The Mayflower Connection

This talk focuses on a group of postcards sent in the UK and in America in the early 1900s that help share the story of The Mayflower. By illustrating the talk with postcards associated with The Mayflower, and sharing the stories of the people who sent and received them, this talk offers more than the re-telling of the voyage and early years in America. Some of the postcards connect to other events of international importance, including the War of Independence and the American Civil War – reinforcing the idea that history has no boundaries. The talk also explains the research – using genealogy – that connects the postcards to American and UK history.

The Empress of Ireland – Canada's Titanic

When the RMS Empress of Ireland sank in 1914, more passengers lost their lives than on Titanic – yet few have heard of the tragedy. I reveal the story of the sinking – and three families from Dorset and Somerset that were affected, and others from further afield. Illustrated by postcards and photographs, this talk remembers a forgotten tragedy.

From Paper Kings to Hardware Barons

This talk tells the story of a family who reach across England (from Somerset to Norfolk) and over the Atlantic to Washington State via Bristol’s Guinea Street.

The Crippen Connection

A new talk, available 2023, shares the story of Dr Crippen’s travels across the Atlantic using postcards sent in the early years of the 20th century. As well as highlighting the story of Crippen, the talk will reveal the true stories of those who sent and received the postcards.

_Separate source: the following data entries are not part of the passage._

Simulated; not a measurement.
{"formula": "Fe2SeS3", "space_group": "Pm", "property": "electronic permittivity and Born charges", "method": {"name": "HSE06 perturbation theory, with the ions held, on the structure from r²SCAN", "program": "dft", "known_error": "In our tests of HSE06 on 19 crystals without moments, the electronic permittivity was typically 2% from the measured one, and at worst 35% too low."}, "notes": ["The indices and the reflectance, at normal incidence, hold well below the gap and above the vibrations, and the polarisability is by Clausius and Mossotti's relation. A single permittivity is a mean over directions, and the single index and the reflectance follow from the mean electronic permittivity. The principal indices are listed lowest first, and the birefringence is their spread.", "Tensors have x along a and y in the plane of a and b, and a Born tensor is that of the atom at its site's listed position, with a row for each direction of the field. An element's sites are numbered in the structure's order.", "The structure's stability wasn't tested in HSE06."], "caution": "Some of these results are doubtful; see the notes after them.", "values": {"electronic_permittivity": 11.0, "refractive_index": 3.32, "principal_refractive_indices": [3.089, 3.327, 3.528], "birefringence": 0.439, "reflectance_below_the_gap": 0.288, "electronic_polarisability_Å3_per_formula_unit": 15.7, "electronic_permittivity_tensor": [[12.4, 0, -0.3], [0, 9.54, 0], [-0.3, 0, 11.1]], "born_charges_e": [{"site": "Fe1", "mean": -2.26, "tensor": [[-2.54, 0, 0.17], [0, -1.57, 0], [0.72, 0, -2.67]]}, {"site": "Fe2", "mean": -2.37, "tensor": [[-2.57, 0, -0.15], [0, -1.64, 0], [-0.71, 0, -2.89]]}, {"site": "Se", "mean": 1.34, "tensor": [[1.43, 0, 0.51], [0, 1.03, 0], [0.62, 0, 1.55]]}, {"site": "S1", "mean": 1.08, "tensor": [[1.17, 0, 0.37], [0, 0.76, 0], [0.46, 0, 1.3]]}, {"site": "S2", "mean": 1.07, "tensor": [[1.33, 0, -0.36], [0, 0.71, 0], [-0.66, 0, 1.17]]}, {"site": "S3", "mean": 1.15, "tensor": [[1.18, 0, -0.54], [0, 0.72, 0], [-0.43, 0, 1.55]]}]}, "structure": {"cell": {"a": 4.528, "b": 3.431, "c": 5.496, "beta": 90.92}, "sites": [["Fe", "1a", 0, 0, 0], ["Fe", "1b", 0.4854, 0.5, 0.5123], ["Se", "1a", 0.7895, 0, 0.382], ["S", "1a", 0.2037, 0, 0.6358], ["S", "1b", 0.2919, 0.5, 0.1292], ["S", "1b", 0.7, 0.5, 0.8816]], "relaxed_in": "r²SCAN", "starting_structure": "a calculated one from the Open Quantum Materials Database"}, "ground_state": {"method": "r²SCAN", "program": "dft", "energy_above_hull_meV_per_atom": 31, "magnetic_order": "none"}, "notes_on_the_results": {"notes": ["Where the gap without exact exchange is narrow or closed, as it is here, HSE06's electronic permittivity can be far off.", "The remaining notes are on the crystal's structure and ground state.", "At its size, the gap in r²SCAN is typically 20 to 40% too narrow, by our tests, and can be under half the real one."]}, "run_times": {"this_property": ["HSE06 single point (6 atoms, 90 k-points): 11 s on 16 vCPUs (Intel Xeon).", "HSE06 DFPT permittivity and Born charges with their ground state (6 atoms, 90 k-points, further k-points of its own for the field's response): 95 s on 16 vCPUs (Intel Xeon).", "Together these used 28 vCPU-minutes."]}}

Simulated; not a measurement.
{"formula": "Zn2TiO4", "space_group": "Fd-3m", "property": "electric field gradients and quadrupole couplings", "method": {"name": "r²SCAN", "program": "dft", "known_error": "In our tests on 74 crystals, 83 quadrupole couplings of various elements lay typically 10% from the measured ones, and within 25% four times in five, though small ones can be far off."}, "notes": ["The gradients are for atoms at rest. Vzz is the tensor's principal value of largest size. A coupling is the size of eQVzz/h, for the isotope's tabulated quadrupole moment Q (Stone, IAEA, INDC(NDS)-0833, 2021).", "The remaining notes are on the crystal's structure and ground state.", "In a wide-gap oxide of Ti, V, Nb, Ta, Mo or W, the gap in r²SCAN is typically 0 to 15% below the measured edge of absorption, by our tests."], "caution": "The crystal's structure or ground state is in some doubt; see the notes after the results.", "structure": {"origin_choice": 2, "cell": {"a": 8.436}, "sites": [["Zn", "16c", 0, 0, 0], ["Ti", "8b", 0.375, 0.375, 0.375], ["O", "32e", 0.2491, 0.2491, 0.2491]], "relaxed_in": "r²SCAN", "starting_structure": "a calculated one from the Open Quantum Materials Database"}, "values": {"sites": {"Zn": {"Vzz_1e21_V_per_m2": 1.32, "asymmetry": 0.0, "Vzz_axis": "along ⟨111⟩", "isotope": "67Zn", "quadrupole_coupling_size_MHz": 3.89, "highest_NQR_line_MHz": 1.17}, "Ti": {"Vzz_1e21_V_per_m2": 0.0}, "O": {"Vzz_1e21_V_per_m2": 2.13, "asymmetry": 0.0, "isotope": "17O", "quadrupole_coupling_size_MHz": 1.32, "highest_NQR_line_MHz": 0.395}}}, "ground_state": {"method": "r²SCAN", "program": "dft", "energy_above_hull_meV_per_atom": 52, "magnetic_order": "none"}, "notes_on_the_results": {"notes": ["Among the atoms of Zn, Vzz lies along 4 different directions.", "The remaining notes are on the crystal's structure and ground state.", "Another structure of this formula, a measured one (COD 1544334) in space group P4_322, lies 39 meV per atom below the crystal."]}, "run_times": {"this_property": ["r²SCAN single point with electric field gradients (14 atoms, 7×7×7 k-mesh): 9 s on 4 vCPUs (AMD EPYC)."]}}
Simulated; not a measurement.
{"formula": "CsAlF4", "space_group": "P-62m", "property": "Bader charges", "method": {"name": "r²SCAN, with Bader's analysis of the density", "program": "our DFT code", "known_error": "In our tests on over 100 crystals, our DFT code's and VASP's mean charges of an element differed by 0.01 e in the median, and by about 0.3 e at most, in perchlorates, where our DFT code's match a calculation with all the electrons."}, "notes": ["A Bader charge is not an oxidation state: in a salt it's usually smaller, and in an alloy it also counts how the atoms share the space.", "Our own script averages the atoms' charges, and gives any maximum of the density on a bond between two like atoms of a non-metal or metalloid to those atoms.", "The remaining notes are on the crystal's structure and ground state.", "The gap of a halide in r²SCAN is typically 25 to 35% too narrow, by our tests."], "values": {"mean_charges_e": {"Cs": 0.93, "Al": 2.64, "F": -0.89}, "mean_basin_volumes_Å3": {"Cs": 32.7, "Al": 3.0, "F": 14.4}}, "structure": {"cell": {"a": 9.467, "c": 3.717}, "sites": [["Cs", "3f", 0.4305, 0, 0], ["Al", "3g", 0.7828, 0, 0.5], ["F", "3f", 0.7908, 0, 0], ["F", "3g", 0.1546, 0, 0.5], ["F", "6k", 0.1572, 0.7357, 0.5]], "relaxed_in": "r²SCAN", "starting_structure": "a measured one from the Crystallography Open Database"}, "ground_state": {"method": "r²SCAN", "program": "our DFT code", "energy_above_hull_meV_per_atom": 0, "magnetic_order": "none"}, "notes_on_the_results": {"notes": ["The basins leave out 3% of the cell, where the density is under 0.001 electrons per bohr³."]}, "run_times": {"this_property": ["Our DFT code, r²SCAN single point with Bader charges (18 atoms, 160 k-points): 19 s on 4 vCPUs (AMD EPYC)."]}}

Hands Across the Sea – True stories of emigration, tragedy and heroes

Beginning with postcards sent more than a hundred years ago, this new talk shares the true stories of determined people who sought new lives abroad – and those that built some of the shipping lines that we recognise today, including a family connected with the bravery of the Kindertransport.

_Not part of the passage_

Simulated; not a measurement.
{"formula": "NbMn4Ir", "space_group": "F-43m", "property": "magnetic moments under pressure", "method": {"name": "r²SCAN, from cells of slightly less and more volume with the shape and atoms relaxed, at 0 K", "program": "dft", "known_error": "In our tests of r²SCAN on three strongly magnetic metals, the net moment's fall with pressure was within 12% of the measured one in two of them, but three times too small in YFe₂, and in 29 crystals whose d ln m/d ln V was 1 or more, another meta-GGA found no magnetic order in half, and typically differed by a factor of two in the rest."}, "notes": ["r²SCAN can give V, Cr or Mn moments that are too large, or that the real metal lacks, and may then make it far too soft. In one test, on ten metals in which a third or more of the atoms were of those elements and had at least 1 μB, three bulk moduli were 24 to 43% below the measured ones, and the rest within 18%.", "The values leave out spin–orbit coupling.", "The remaining notes are on the crystal's structure and ground state.", "r²SCAN can give a metal moments that are too large, or that the real one lacks, and can choose the wrong order."], "caution": "The crystal's structure or ground state is in some doubt; see the notes after the results.", "values": {"log_moment_slope_with_log_volume": 1.87, "hydrostatic_bulk_modulus_GPa": 105}, "structure": {"cell": {"a": 6.915}, "sites": [["Nb", "4a", 0, 0, 0], ["Mn", "16e", 0.6234, 0.6234, 0.6234], ["Ir", "4c", 0.25, 0.25, 0.25]], "relaxed_in": "r²SCAN", "starting_structure": "a calculated one from the Alexandria database"}, "ground_state": {"method": "r²SCAN", "program": "dft", "energy_above_hull_meV_per_atom": 181, "magnetic_order": "antiferromagnetic"}, "notes_on_the_results": {"notes": ["With 2% less and more volume (steps of 0.02 in ln V), and the shape and atoms relaxed, in the same magnetic order, the pressure changes by +2.17 and −2.02 GPa, which is a bulk modulus of 105 GPa.", "The integral of the spin density's size, which is 2.19 μB per atom, changes by −3.90% when squeezed and by +3.57% when stretched, so d ln m/d ln V is 1.87.", "The remaining notes are on the crystal's structure and ground state.", "In its magnetic order, a distortion strains the crystal by up to 1.4% and shifts atoms by up to 0.05 Å, which is averaged out in the structure that is given."]}, "run_times": {"this_property": ["r²SCAN relaxation in a fixed cell, 7 runs (12 atoms, 490 k-points, spin-polarised): from 19 s (1 step) to 2.6 min (4 steps) on 16 vCPUs, summing to 6.2 min."]}}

From Bombs to Bournville... and other true stories

This illustrated talk will be available to book for 2023 and includes the story of a family who helped build torpedoes and buildings, of a man from Cornwall whose manufacturing invention transformed processes on both sides of the Atlantic…

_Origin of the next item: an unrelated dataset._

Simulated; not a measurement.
{"formula": "TiNb2O6", "space_group": "C2", "property": "Bader charges", "method": {"name": "r²SCAN+U (U = 1.4 eV on Ti), with Bader's analysis of the density", "program": "our DFT code", "known_error": "In our tests on over 100 crystals, our DFT code's and VASP's mean charges of an element differed by 0.01 e in the median, and by about 0.3 e at most, in perchlorates, where our DFT code's match a calculation with all the electrons."}, "notes": ["Sites are numbered by element in the order of the structure's list, and are given only where an element's atoms differ by 0.05 e or more.", "A Bader charge is not an oxidation state: in a salt it's usually smaller, and in an alloy it also counts how the atoms share the space.", "Our own script averages the atoms' charges, and gives any maximum of the density on a bond between two like atoms of a non-metal or metalloid to those atoms.", "Electrons between the atoms, as in an electride, count as an atom's unless the density has a maximum there.", "The remaining notes are on the crystal's structure and ground state.", "r²SCAN+U can choose the wrong magnetic order, or give one to a crystal that really has none.", "A U can give moments to a compound with one d electron that really has none, as it does the metal SrVO₃, and VO₂, whose ions really pair.", "With a U, an order of the d orbitals can distort a crystal far more than it really does."], "caution": "The crystal's structure or ground state is in some doubt; see the notes after the results.", "structure": {"cell": {"a": 15.148, "b": 8.65, "c": 4.65, "beta": 91.42}, "sites": [["Ti", "2a", 0, 0, 0], ["Ti", "4c", 0.1677, 0.4769, 0.5112], ["Nb", "2a", 0, 0.3621, 0], ["Nb", "2b", 0, 0.6944, 0.5], ["Nb", "4c", 0.1543, 0.1553, 0.5047], ["Nb", "4c", 0.1793, 0.811, 0.9998], ["O", "4c", 0.0549, 0.5024, 0.2733], ["O", "4c", 0.0555, 0.1724, 0.2407], ["O", "4c", 0.0584, 0.8256, 0.2389], ["O", "4c", 0.1023, 0.3186, 0.7579], ["O", "4c", 0.1103, 0.6614, 0.7406], ["O", "4c", 0.1125, 0.9843, 0.7862], ["O", "4c", 0.22, 0.9798, 0.2731], ["O", "4c", 0.2214, 0.3136, 0.2446], ["O", "4c", 0.2239, 0.6528, 0.265]], "relaxed_in": "r²SCAN+U (U = 1.4 eV on Ti)", "starting_structure": "a calculated one from the Alexandria database"}, "values": {"mean_charges_e": {"Ti": 2.07, "Nb": 2.7, "O": -1.25}, "charges_of_unlike_sites_e": {"Nb1": 2.79, "Nb2": 2.79, "Nb3": 2.51, "Nb4": 2.8, "O1": -1.25, "O2": -1.24, "O3": -1.23, "O4": -1.24, "O5": -1.25, "O6": -1.27, "O7": -1.26, "O8": -1.22, "O9": -1.25}, "mean_basin_volumes_Å3": {"Ti": 7.9, "Nb": 9.7, "O": 12.4}}, "ground_state": {"method": "r²SCAN+U", "program": "our DFT code", "energy_above_hull_meV_per_atom": 45, "magnetic_order": "antiferromagnetic"}, "notes_on_the_results": {"notes": ["The remaining notes are on the crystal's structure and ground state.", "The crystal's relaxation began in space group P321 with 27 atoms in the primitive cell, and didn't keep that symmetry.", "The crystal comes out as a metal with its U, which suits insulators: a U favours moments, and an order of charges or orbitals that would open a gap can be missed."]}, "run_times": {"this_property": ["Our DFT code, r²SCAN+U single point with Bader charges (54 atoms, 144 k-points, spin-polarised): 18 min on 16 vCPUs (AMD EPYC)."]}}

Diplomat, Author, Grocer: the remarkable story of Ranald MacDonell CBE

This talk reveals the real-life exploits of a man who became embroiled in the tumultuous years of the early 20th century when the East battled with the West, when oil became the ultimate prize. From the oilfields of Baku to semi-retirement in the 1930s as a grocer by the sea in Dorset, the story of the 21st Chief of Glengarry is an adventurous and incredible tale. It continues into the next generation with West End theatre roles and distinguished war-time service. The talk is fully illustrated and provides an insight into the life and times of a man and his family that reaches around the UK and the world.

With Love from Grace

In the years before the First World War, Grace travelled Europe with a wealthy Italian family. She visited the Count’s homes, stayed in some of the best hotels and regularly sent postcards to the man she would eventually marry.
Those cards, and some that she received from the people she met in Europe, reveal the journeys Grace made – and the fascinating places she visited. From 1909 to 1914, Grace sent her postcards and then returned to England where she married Douglas, a railway clerk. This talk shares some of those postcards and the stories of those she met. It is based on the book, With Love from Grace… which is due for publication late-2023. All the book’s royalties are being donated to Parkinson’s UK and a donation will be also be made from the fees received from this talk.